In my opinion, creating a storyscape is a very involved process, and it took a lot of concentration to grasp what the authors are telling me. It’s all about a Story System, and I got it when Gaston Legorburu and Darren McColl say that it is a series of stories. For anyone who has read The Arabian Nights: Tales from a Thousand and One Nights (Modern Library Classics) translated by Richard Francis Burton, you will understand this idea because the book is a series of stories within a story. Each story in Arabian Nights is its own story, but it also serves the bigger story.
To create a great storyscape, you have to combine great narrative, immersive experiences, and lots of systems thinking.
Five Big Ideas from Storyscaping: Stop Creating Ads Start Creating Worlds
- It’s more than telling a story, it’s about making a connection.
- Create an immersive experience so that your consumers want to relive it.
- Pay attention to consumer technological evolution if you want to predict behavior.
- Functional needs are solved with products and services that represent the means by which consumers define their story.
- A shared experience comes from a satisfied need or a problem solved by a company’s products or services.
Questions to Ponder
- Does your brand behave like a mentor?
- How can your brand improve people’s lives?
- How can you frame your work within a meaningful business context? How does what you do address your customer’s problem?
- How can you create a world where immersive experiences connect people with your brand?
In the chapter, Walk the Walk, I took a stab at writing a story line for The Invisible Mentor 2015 Challenge based on the exercise in the book.
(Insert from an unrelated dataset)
PBEsol+D3(BJ) run on Hg2SeTe [P-4m2] finished: formation energy referenced to the F-43m phases of HgTe and HgSe = 10.18 meV atom⁻¹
Task: estimate the the Bethe-Salpeter equation (on r2SCAN's bands, from G0W0's gap) result for orthorhombic Ba2SrCl6 [Immm] (gap: G0W0).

Here goes and let me know your thoughts:
“On the hero’s journey, to remain relevant in the workplace, we, as invisible mentors, have created The Invisible Mentor 2015 Reading Challenge, providing a gift of continuous learning that magically enables you to discover ideas and solutions, thereby creating a journey that allows you to become more valuable to yourself.”
The statement needs more work, but it is helping to shape my thinking around the Reading Challenge.
Should You Buy Storyscaping: Stop Creating Ads Start Creating Worlds?
Storyscaping: Stop Creating Ads, Start Creating Worlds by Gaston Legorburu and Darren McColl is among the best books I read in 2014. And interestingly enough, I only learned about it during the last two months of the year.